Exercise requirements –
Using the forum thread on time dilation and protons, answer these short questions, marking your answers the same way.
(a) To what percentage of c is the proton accelerated in the opening question?
(b) According to the post signed "~modest", what speed would the proton have to reach for its clock to stop completely?
(c) How long is the loop mentioned in the post that begins "So... I'm no mathematician"?

If time dilation is correct then how can a proton accelerated to 99.9999% c ever reach the end of the tunnel? Shouldn't they have so much time dilation that their time is almost completely stopped relative to the collider?

:ideamaybenot:

  • 2 weeks later...
Posted
If time dilation is correct then how can a proton accelerated to 99.9999% c ever reach the end of the tunnel? Shouldn't they have so much time dilation that their time is almost completely stopped relative to the collider?

:shrug:

 

Time dilation is:

 

[math] \Delta t = \Delta t' \sqrt{1-v^2/c^2}[/math]

 

where [math]\Delta t'[/math] is the time we measure with our clock and [math]\Delta t[/math] is the time that the proton would measure if it had a clock. So, while our clock advances one second, the proton's clock advances:

 

[math]\Delta t = 1 \sqrt{1-.999999^2/1^2} = 0.0014 \ s[/math]

 

0.0014 seconds from our perspective. So, the proton slows in time (it's 'clock' slows). But, it does not slow to a stop. It wouldn't be until the proton reached the speed of light that its clock would stop completely, but this is impossible by special relativity because nothing with a rest mass can reach the speed of light.

 

~modest

Posted

So... I'm no mathematician but from what I can figure then instead of taking .00008 seconds to go around a 16 mile loop © it would take .00022 seconds. Right?

Oh and I think you missed a decimal point... should have been .0001342 instead of .0014.

(I think I just heard one of my old teachers say... "show your work"... so I used .999,999,991 c and therefore delta t for 16 miles would be .0001342 + .00008 = .00022)

:D

Headlines should have read... "Protons from the future smash together at LHC!"

:shrug: :hihi: :D

And thanks for the info.

:)

Posted
So... I'm no mathematician but from what I can figure then instead of taking .00008 seconds to go around a 16 mile loop © it would take .00022 seconds. Right?

Input data –
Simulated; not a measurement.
{"material": "amorphous SiO₂/largely crystalline HfO₂ with an oxide layer of 75% Y and 25% W", "family": "dipole layers between amorphous silica and largely crystalline hafnia", "design": {"dopant": "Y", "codopant": "W", "share": 25}, "added_cations_1e14_per_cm2": {"W": 1.81, "Y": 5.44}, "method": "Learned potentials made this structure. NEP89 quenched the two films, and PET-MAD relaxed them, and then, with every mass set to 25 u, melted the middle of the stack at 5000 K, held it at 3200 K for 4.5 ps, cooled it to 1400 K in 9 ps and then to 100 K, and relaxed it. r²SCAN at 500 eV (PAW, Γ point, dipole correction) then relaxed it for up to 12 steps, towards 0.12 eV/Å. Atoms tagged 0 stayed where the potentials put them, and those tagged 2 moved as one body. The undoped stacks' and crystalline oxides' values were calculated beforehand in the DFT code, with the same PAW files. A threshold shift is the vacuum step of a blank, which is the same stack with a layer of HfO₂, less this stack's.", "check_against_measurements": "This method missed its check: for six elements, differences between mean shifts were 0.32 V off, where 0.25 was allowed and predicting no change gives 0.44. That supports a large change's direction, and not its size. The other quantities are unchecked. No measured shift was compared for W. Measured with Y alone, in other stacks: −0.14 V for 0.1 nm of its oxide, and −0.22 V for 0.7 nm (Zheng et al., IEEE Transactions on Electron Devices, 2022).", "limits": "There is no silicon channel, gate metal or fixed charge, and the layer was put at the interface by hand. The potentials have no explicit long-range electrostatics. PET-MAD's energies favour large dipoles more than r²SCAN's do, so it probably exaggerates differences between layers. The slab's free faces can set its gap. The melt's height is fixed by an assumed volume for each oxide, which the added thickness mostly repeats.", "note": "This is one small glass. Its step scatters from glass to glass by 0.6 to 1.2 V, depending on the layer, so only the mean of many is a prediction. A state's shares are as the DFT code divides it among the atoms, and another division would give other shares.", "zero_of_the_shifts": "The blank only adds HfO₂ to HfO₂, which should shift nothing, yet its vacuum step lies 0.26 ± 0.05 V from that of the stack with no layer, for an unknown cause. So the zero of these shifts is unsure by about that much, and those from the blank were mostly more negative than the measured ones.", "threshold_shift_of_all_cells_V": {"mean": -0.401, "standard_error": 0.072, "cells": 128, "mean_from_the_stack_with_no_layer": -0.137}, "r2SCAN": {"vacuum_step_hafnia_less_silica_eV": -0.552, "slab_gap_eV": 3.679, "highest_filled_state_shares": {"O": 0.95, "Si": 0.0, "Hf": 0.04, "Y": 0.0, "W": 0.0}, "lowest_empty_state_shares": {"O": 0.42, "Si": 0.02, "Hf": 0.01, "Y": 0.03, "W": 0.53}, "threshold_shift_V": -0.973, "largest_force_left_eV_per_angstrom": 0.118, "dopants": {"W": {"effective_coordination_number": 4.01, "oxygen_bond_angstrom": 1.799, "share_of_its_oxygens_on_Si": 0.12, "share_of_its_oxygens_on_Hf": 0.25}, "Y": {"effective_coordination_number": 5.2, "oxygen_bond_angstrom": 2.254, "share_of_its_oxygens_on_Si": 0.29, "share_of_its_oxygens_on_Hf": 0.64}}, "Si_O_Si_bridges": 43, "oxygens_on_one_Si": 10, "O_O_bonds": 0}, "structure_from_the_learned_potentials": {"cell_angstrom": [10.5, 10.5, 30.0], "elements": "O Si Si O O O Si O O O O Si O Si Si O Si Si O O O Si Si O O O O O O O O O Si O O O Si Si O O O Si O O O O Si O Si O Si O O O O Si O O Si Si O O Si Si O O Si O Si O O O Hf O O Hf O O Hf O O O Hf Hf Hf O O Hf O O Hf O O Hf O O O Hf O O O O O O Hf Hf O O O O O O O O O O O Hf Hf O O O O O O Hf Hf O O Hf O O Hf Hf Hf O O O O Hf O Hf Hf Hf Y O Y O O O W O O O W O O O Y O O Y Y Y O O O", "tags": "11011110011110101111101110110111100101000000001100000110011111001001000012212211222112212211122211111112211121121222122111212212221122222111122111111111111111111111111", "positions_angstrom": [[3.319, 3.337, 11.972], [2.215, 8.534, 9.493], [0.545, 3.571, 9.038], [0.374, 2.69, 12.177], [0.05, 4.474, 10.296], [8.654, 4.064, 12.116], [6.16, 0.545, 12.013], [4.433, 6.752, 5.452], [5.133, 9.379, 5.947], [0.908, 9.082, 10.378], [4.836, 5.491, 9.682], [10.23, 4.135, 11.866], [0.419, 7.342, 14.571], [8.955, 9.348, 7.088], [5.929, 4.167, 14.418], [5.259, 4.156, 5.507], [8.658, 7.649, 11.169], [6.815, 8.388, 13.395], [8.714, 1.93, 14.534], [4.143, 1.558, 10.068], [6.211, 4.124, 12.819], [8.358, 6.497, 8.342], [3.614, 1.825, 11.615], [7.113, 1.856, 11.762], [4.729, 1.1, 12.566], [4.256, 7.725, 7.889], [8.704, 6.578, 9.919], [9.919, 7.54, 12.1], [6.817, 6.023, 8.265], [7.46, 10.471, 16.137], [8.692, 9.097, 10.41], [7.74, 8.037, 14.684], [4.714, 0.118, 9.555], [9.848, 2.943, 8.064], [9.446, 10.3, 8.302], [4.663, 5.148, 14.613], [4.066, 5.213, 5.886], [0.921, 1.64, 11.1], [5.896, 3.523, 7.918], [5.955, 1.586, 5.992], [10.474, 4.151, 5.775], [6.244, 3.152, 6.372], [1.408, 8.662, 8.125], [2.59, 8.597, 5.884], [10.284, 9.016, 6.162], [8.441, 7.936, 7.662], [7.209, 3.482, 11.707], [1.363, 2.343, 9.692], [6.064, 0.06, 6.606], [7.864, 3.404, 6.185], [1.165, 8.214, 6.592], [2.559, 4.74, 5.438], [1.379, 4.453, 7.941], [10.16, 0.703, 10.743], [2.211, 0.894, 11.746], [1.242, 4.994, 6.389], [0.971, 6.608, 6.421], [2.651, 6.946, 9.596], [0.398, 5.707, 14.46], [9.95, 9.891, 9.835], [5.868, 10.222, 10.635], [6.901, 4.04, 10.222], [9.262, 3.897, 6.85], [3.867, 6.323, 8.678], [3.456, 9.561, 9.647], [5.434, 0.229, 8.106], [4.122, 8.143, 6.291], [0.478, 5.137, 12.896], [6.134, 4.733, 8.979], [9.126, 5.378, 7.492], [7.634, 10.082, 6.449], [3.843, 5.244, 7.484], [5.565, 10.151, 20.38], [5.56, 7.666, 22.746], [5.559, 10.39, 22.552], [0.276, 2.339, 19.342], [9.06, 7.666, 22.744], [7.312, 5.18, 24.507], [3.988, 7.471, 19.055], [3.774, 3.783, 20.53], [9.062, 10.389, 22.552], [0.309, 2.739, 24.557], [9.06, 3.887, 24.134], [9.065, 4.857, 20.512], [7.298, 2.279, 19.216], [3.809, 5.18, 24.507], [9.058, 2.415, 22.744], [7.259, 7.528, 19.23], [3.809, 7.988, 24.559], [7.309, 2.738, 24.562], [9.047, 10.146, 20.393], [7.332, 9.019, 20.675], [5.613, 6.206, 19.003], [9.061, 9.136, 24.136], [0.31, 7.988, 24.558], [0.311, 10.431, 24.509], [8.948, 8.761, 18.737], [2.079, 4.9, 20.36], [0.143, 7.461, 17.14], [7.35, 3.711, 20.692], [7.314, 1.022, 20.897], [3.72, 8.966, 20.466], [0.319, 1.027, 20.942], [0.309, 5.181, 24.507], [2.06, 3.886, 24.133], [0.182, 7.442, 19.122], [3.794, 6.291, 20.818], [1.854, 3.531, 18.792], [7.31, 10.429, 24.509], [3.782, 0.995, 20.81], [5.622, 8.726, 18.858], [9.062, 5.14, 22.549], [0.303, 6.256, 20.843], [2.061, 10.389, 22.552], [5.56, 5.14, 22.551], [5.56, 2.415, 22.746], [5.72, 0.963, 18.878], [5.56, 3.887, 24.134], [7.309, 6.551, 23.033], [5.909, 2.579, 14.903], [2.075, 6.429, 18.818], [2.317, 9.244, 15.459], [2.06, 2.415, 22.744], [1.767, 0.856, 18.841], [3.81, 2.739, 24.56], [3.81, 1.3, 23.035], [5.54, 4.799, 20.424], [7.31, 7.988, 24.561], [2.059, 5.14, 22.55], [2.06, 9.136, 24.134], [7.71, 2.677, 17.034], [0.412, 9.028, 20.363], [0.309, 6.55, 23.033], [5.561, 9.137, 24.136], [0.308, 1.3, 23.034], [2.06, 7.667, 22.742], [3.81, 10.43, 24.51], [0.309, 3.73, 20.803], [7.355, 6.275, 20.901], [2.11, 10.192, 20.472], [0.239, 0.023, 16.634], [7.309, 1.301, 23.035], [3.809, 6.551, 23.033], [5.874, 6.838, 15.662], [3.816, 2.282, 18.857], [9.023, 6.17, 18.94], [1.156, 8.494, 12.834], [9.822, 5.011, 15.395], [7.266, 7.614, 12.022], [5.408, 7.8, 13.966], [1.993, 10.305, 16.9], [4.29, 7.141, 16.85], [7.402, 7.102, 17.081], [9.165, 3.608, 18.81], [7.409, 1.658, 15.596], [3.09, 1.183, 16.7], [9.072, 1.07, 18.991], [2.419, 8.939, 18.134], [2.127, 7.118, 16.297], [2.637, 7.218, 12.461], [6.804, 10.019, 13.092], [8.998, 8.728, 16.378], [8.523, 4.963, 17.003], [3.098, 5.257, 13.006], [6.937, 5.006, 15.398], [1.939, 5.375, 14.935], [5.7, 3.527, 18.786]]}, "structure_after_r2SCAN": {"cell_angstrom": [10.5, 10.5, 30.0], "elements": "O Si Si O O O Si O O O O Si O Si Si O Si Si O O O Si Si O O O O O O O O O Si O O O Si Si O O O Si O O O O Si O Si O Si O O O O Si O O Si Si O O Si Si O O Si O Si O O O Hf O O Hf O O Hf O O O Hf Hf Hf O O Hf O O Hf O O Hf O O O Hf O O O O O O Hf Hf O O O O O O O O O O O Hf Hf O O O O O O Hf Hf O O Hf O O Hf Hf Hf O O O O Hf O Hf Hf Hf Y O Y O O O W O O O W O O O Y O O Y Y Y O O O", "tags": "11011110011110101111101110110111100101000000001100000110011111001001000012212211222112212211122211111112211121121222122111212212221122222111122111111111111111111111111", "positions_angstrom": [[3.334, 3.337, 11.911], [2.201, 8.524, 9.499], [0.545, 3.571, 9.038], [0.398, 2.704, 12.166], [0.021, 4.47, 10.271], [8.652, 4.01, 12.104], [6.154, 0.513, 11.98], [4.433, 6.752, 5.452], [5.133, 9.379, 5.947], [0.902, 9.088, 10.376], [4.838, 5.492, 9.682], [10.221, 4.129, 11.838], [0.383, 7.335, 14.519], [8.955, 9.348, 7.088], [5.939, 4.037, 14.371], [5.259, 4.156, 5.507], [8.667, 7.682, 11.145], [6.793, 8.341, 13.32], [8.759, 1.695, 14.332], [4.151, 1.537, 10.044], [6.197, 4.047, 12.767], [8.358, 6.497, 8.342], [3.623, 1.818, 11.586], [7.119, 1.804, 11.69], [4.731, 1.084, 12.533], [4.256, 7.725, 7.889], [8.741, 6.597, 9.909], [9.893, 7.644, 12.121], [6.817, 6.023, 8.265], [7.534, 10.318, 16.035], [8.678, 9.128, 10.385], [7.739, 7.955, 14.579], [4.708, 0.091, 9.545], [9.848, 2.943, 8.064], [9.446, 10.3, 8.302], [4.685, 5.029, 14.584], [4.066, 5.213, 5.886], [0.934, 1.65, 11.089], [5.896, 3.523, 7.918], [5.955, 1.586, 5.992], [10.474, 4.151, 5.775], [6.244, 3.152, 6.372], [1.408, 8.662, 8.125], [2.59, 8.597, 5.884], [10.284, 9.016, 6.162], [8.441, 7.936, 7.662], [7.216, 3.431, 11.668], [1.382, 2.355, 9.685], [6.064, 0.06, 6.606], [7.864, 3.404, 6.185], [1.165, 8.214, 6.592], [2.559, 4.74, 5.438], [1.379, 4.453, 7.941], [10.168, 0.726, 10.724], [2.218, 0.9, 11.732], [1.242, 4.994, 6.389], [0.971, 6.608, 6.421], [2.64, 6.932, 9.586], [0.417, 5.707, 14.36], [9.954, 9.904, 9.834], [5.853, 10.168, 10.622], [6.921, 4.029, 10.197], [9.262, 3.897, 6.85], [3.867, 6.323, 8.678], [3.448, 9.545, 9.641], [5.434, 0.229, 8.106], [4.122, 8.143, 6.291], [0.467, 5.192, 12.786], [6.134, 4.733, 8.979], [9.126, 5.378, 7.492], [7.634, 10.082, 6.449], [3.843, 5.244, 7.484], [5.707, 10.027, 20.198], [5.713, 7.514, 22.564], [5.712, 10.238, 22.37], [0.427, 2.216, 19.157], [9.213, 7.514, 22.562], [7.465, 5.028, 24.325], [4.137, 7.345, 18.892], [3.931, 3.65, 20.326], [9.215, 10.237, 22.37], [0.462, 2.587, 24.375], [9.213, 3.735, 23.952], [9.212, 4.709, 20.342], [7.445, 2.136, 19.034], [3.962, 5.028, 24.325], [9.211, 2.263, 22.562], [7.402, 7.405, 19.082], [3.962, 7.836, 24.377], [7.462, 2.586, 24.38], [9.195, 10.019, 20.215], [7.481, 8.887, 20.517], [5.765, 6.079, 18.829], [9.214, 8.984, 23.954], [0.463, 7.836, 24.376], [0.464, 10.279, 24.327], [9.092, 8.632, 18.581], [2.236, 4.769, 20.179], [0.29, 7.338, 17.019], [7.501, 3.561, 20.511], [7.46, 0.881, 20.708], [3.846, 8.841, 20.276], [0.475, 0.898, 20.752], [0.462, 5.029, 24.325], [2.214, 3.734, 23.951], [0.313, 7.309, 18.984], [3.951, 6.148, 20.646], [1.998, 3.422, 18.606], [7.463, 10.277, 24.327], [3.932, 0.869, 20.62], [5.773, 8.602, 18.702], [9.215, 4.988, 22.367], [0.448, 6.108, 20.673], [2.214, 10.237, 22.37], [5.714, 4.988, 22.369], [5.714, 2.263, 22.564], [5.866, 0.84, 18.691], [5.714, 3.735, 23.952], [7.462, 6.399, 22.851], [5.96, 2.447, 14.828], [2.22, 6.338, 18.665], [2.374, 9.185, 15.228], [2.214, 2.263, 22.562], [1.918, 0.738, 18.643], [3.963, 2.587, 24.378], [3.963, 1.148, 22.853], [5.698, 4.663, 20.241], [7.464, 7.836, 24.379], [2.212, 4.988, 22.368], [2.213, 8.984, 23.952], [7.883, 2.513, 16.845], [0.575, 8.903, 20.182], [0.462, 6.398, 22.851], [5.714, 8.985, 23.954], [0.462, 1.148, 22.852], [2.212, 7.515, 22.56], [3.963, 10.278, 24.328], [0.465, 3.588, 20.623], [7.501, 6.127, 20.728], [2.263, 10.083, 20.295], [0.336, -0.073, 16.479], [7.462, 1.149, 22.853], [3.962, 6.399, 22.851], [5.988, 6.734, 15.56], [3.968, 2.17, 18.654], [9.156, 6.041, 18.782], [1.196, 8.546, 12.855], [9.861, 4.933, 15.252], [7.237, 7.606, 11.931], [5.407, 7.702, 13.882], [2.101, 10.243, 16.7], [4.415, 7.049, 16.729], [7.544, 6.977, 16.937], [9.314, 3.479, 18.633], [7.483, 1.48, 15.44], [3.181, 1.13, 16.482], [9.222, 0.943, 18.817], [2.584, 8.864, 17.882], [2.262, 7.085, 16.157], [2.646, 7.243, 12.47], [6.774, 9.987, 13.078], [9.14, 8.572, 16.221], [8.604, 4.828, 16.885], [3.175, 5.271, 12.929], [6.985, 4.874, 15.31], [1.962, 5.368, 14.804], [5.874, 3.415, 18.576]]}, "run_times": ["melt and quench of 2 cells with the learned potential PET-MAD, 64 runs (167 atoms): 2,083 to 6,681 s each on 4 vCPUs (AMD EPYC, Intel Xeon).", "r²SCAN relaxation, 128 runs (167 atoms): 107 to 625 s each on 16 vCPUs (AMD EPYC, Intel Xeon).", "HSE06 single point, 4 runs (167 atoms): 434 to 575 s each on 16 vCPUs (AMD EPYC)."]}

Task output –
(a) 99.9999%
(b) The speed of light
(c) 16 miles